Work required >>
Decide whether each statement agrees with the text on broker latency tests, replying yes or no and quoting the exact words that settle it. (a) The machine running broker 3 was under significant load. (b) With a replication factor of 1, typical latencies are around 1.5ms when the partition leader is another machine. (c) The timings for broker number 2 are slightly better than those for broker number 3.

Text excerpt >>
______________________________
Another thing that we learnt from having chronological plots (and which is very obvious in hindsight) was that we not only need a round of messages as a warmup (which everyone thinks of) but also a round of messages as a cool down. Otherwise, the last couple of messages will be buffered and give you a latency peak at the end.
We never fully understood what was going on with the machine on which broker 3 was running as it wasn't under any significant load or anything like that. It might be some misconfiguration somewhere or a bad cable, who knows. In the end we simply decided to switch over to a different machine and see what happens there.
Once we removed the bad machine from our cluster, things started to become much more consistent and closer to what article number two was promising. First, we ran a couple of tests with a replication factor of 1 and got the following results:
As you can see, apart from the occasional spike in latency (which could be caused by anything), the latencies are pretty consistent. If the same machine that is running the benchmark also happens to be the partition leader (broker number 1), then the latency is around 1ms. If it is another machine (so we have to communicate via the network), typical latencies are around 1.5ms.
Moving on to a replication factor of 3, the latency obviously increases:
If the benchmark machine is also the leader, latencies are around 2ms and otherwise they are around 2.5ms. It seems that broker number 2 was probably under a bit more load at the time of the benchmark and hence its timings are slightly worse than those for broker number 3.
______________________________
Supplied data >>
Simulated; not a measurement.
{"formula": "Na3HgAs", "space_group": "P2_1/m", "property": "refractive index and optical absorption", "method": {"name": "r²SCAN+rVV10 by independent particles, moved to HSE06's gap, without excitons, local fields, phonons or spin–orbit coupling", "program": "dft", "known_error": "In our tests on 54 crystals with direct gaps over 1.2 eV, it missed the refractive index measured below the gap by 3% on average, while Abbe numbers were about a quarter too high, and absorption near the edge was often only half the measured."}, "notes": ["If p, d or f levels of Hg form a band edge, spin–orbit coupling mixes them, which can shrink the spread between polarisations.", "Coordinates of k are in the reciprocal axes of the conventional cell."], "caution": "The crystal's structure or ground state is in some doubt; see the notes after the results.", "values": {"refractive_index_at_long_wavelengths": 3.69, "electronic_permittivity": 13.6, "refractive_index_at_589_nm": 3.76, "refractive_index_at_589_nm_by_polarisation": {"nearly perpendicular to the bc plane": 3.78, "along b": 3.91, "at 3° from c": 3.73}, "birefringence_at_long_wavelengths": 0.465, "birefringence_at_589_nm": 0.187, "abbe_number": null, "onset_of_direct_absorption_at_1_per_μm_eV": 0.59, "onset_above_band_gap_eV": 0.2, "onset_of_direct_absorption_at_10_per_μm_eV": 1.23, "direct_absorption_at_589_nm_per_μm": 62, "efficiency_of_an_ideal_solar_cell_0.5_μm_thick_by_direct_absorption_percent": 8.7}, "structure": {"cell": {"a": 5.966, "b": 5.175, "c": 8.515, "beta": 92.99}, "sites": [["Na", "2e", 0.037, 0.25, 0.2788], ["Na", "2e", 0.3421, 0.25, 0.9154], ["Na", "2e", 0.5583, 0.25, 0.5954], ["Hg", "2e", 0.8438, 0.25, 0.9283], ["As", "2e", 0.5396, 0.25, 0.2482]], "relaxed_in": "r²SCAN+rVV10", "starting_structure": "a calculated one from the Alexandria database"}, "ground_state": {"method": "r²SCAN+rVV10", "program": "dft", "energy_above_hull_meV_per_atom": 72, "magnetic_order": "none"}, "notes_on_the_results": {"notes": ["Every transition is moved up by 0.11 eV, which makes the least direct gap 0.55 eV, as in HSE06. The band gap in HSE06 is 0.40 eV, and without phonons nothing is absorbed between the two.", "The transition across r²SCAN+rVV10's least direct gap, at a point near k = (0, 0.24, 0.5), is allowed: its Kane energy 2|p|²/m is 1.34 eV, as a mean over polarisations.", "Some polarisation reaches 1 per μm at 0.55 eV, and at 1.02 eV all of them do, a spread of 0.47 eV. The first polarisation lies along b and the last nearly perpendicular to the ab plane, 90° apart.", "Up to 8 eV, the mean ε₂, smoothed by 0.1 eV, has peaks of 22 at 2.0 eV and 4.1 at 5.8 eV.", "Light of 589 nm lies above the direct gap, so the index there is the real part of a complex one, which we haven't tested and which can change fast with the wavelength. The mean index doesn't rise from 656 nm to 486, where it is 4.60 and 2.94, so it has no Abbe number.", "Sunlight (AM1.5G) offers 67.0 mA/cm² above the band gap of 0.40 eV, of which a film 500 nm thick on a mirror, with no reflection at its front, absorbs 61.7 by direct transitions. With only the radiative loss of a perfect absorber with that gap, a film's efficiency would be 8.7%.", "The onsets share the error of HSE06's gap. In our tests on 27 semiconductors to which it gave under 1 eV, HSE06 missed the measured gap by 0.2 eV on average.", "The remaining notes are on the crystal's structure and ground state.", "In r²SCAN+rVV10, a gap as narrow as this crystal's is often half the real one, or less."]}, "run_times": {"this_property": ["HSE06 single point with band energies (10 atoms, 64 k-points, bands at 4 k-points): 35 s on 16 vCPUs (Intel Xeon).", "r²SCAN+rVV10 single point with independent-particle optics (10 atoms, 120 k-points, 60-point k-mesh for the optics, 110 bands, k·p interpolation between the k-points): 1.7 min on 4 vCPUs (Intel Xeon).", "r²SCAN+rVV10 single point with independent-particle optics (10 atoms, 120 k-points, 1 k-point for the optics, 14 empty bands): 40 s on 4 vCPUs (Intel Xeon).", "Together these used 19 vCPU-minutes."]}}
______________________________
Task response >>
(a) No: "it wasn't under any significant load or anything like that".
(b) Yes: "If it is another machine (so we have to communicate via the network), typical latencies are around 1.5ms."
(c) No: "its timings are slightly worse than those for broker number 3".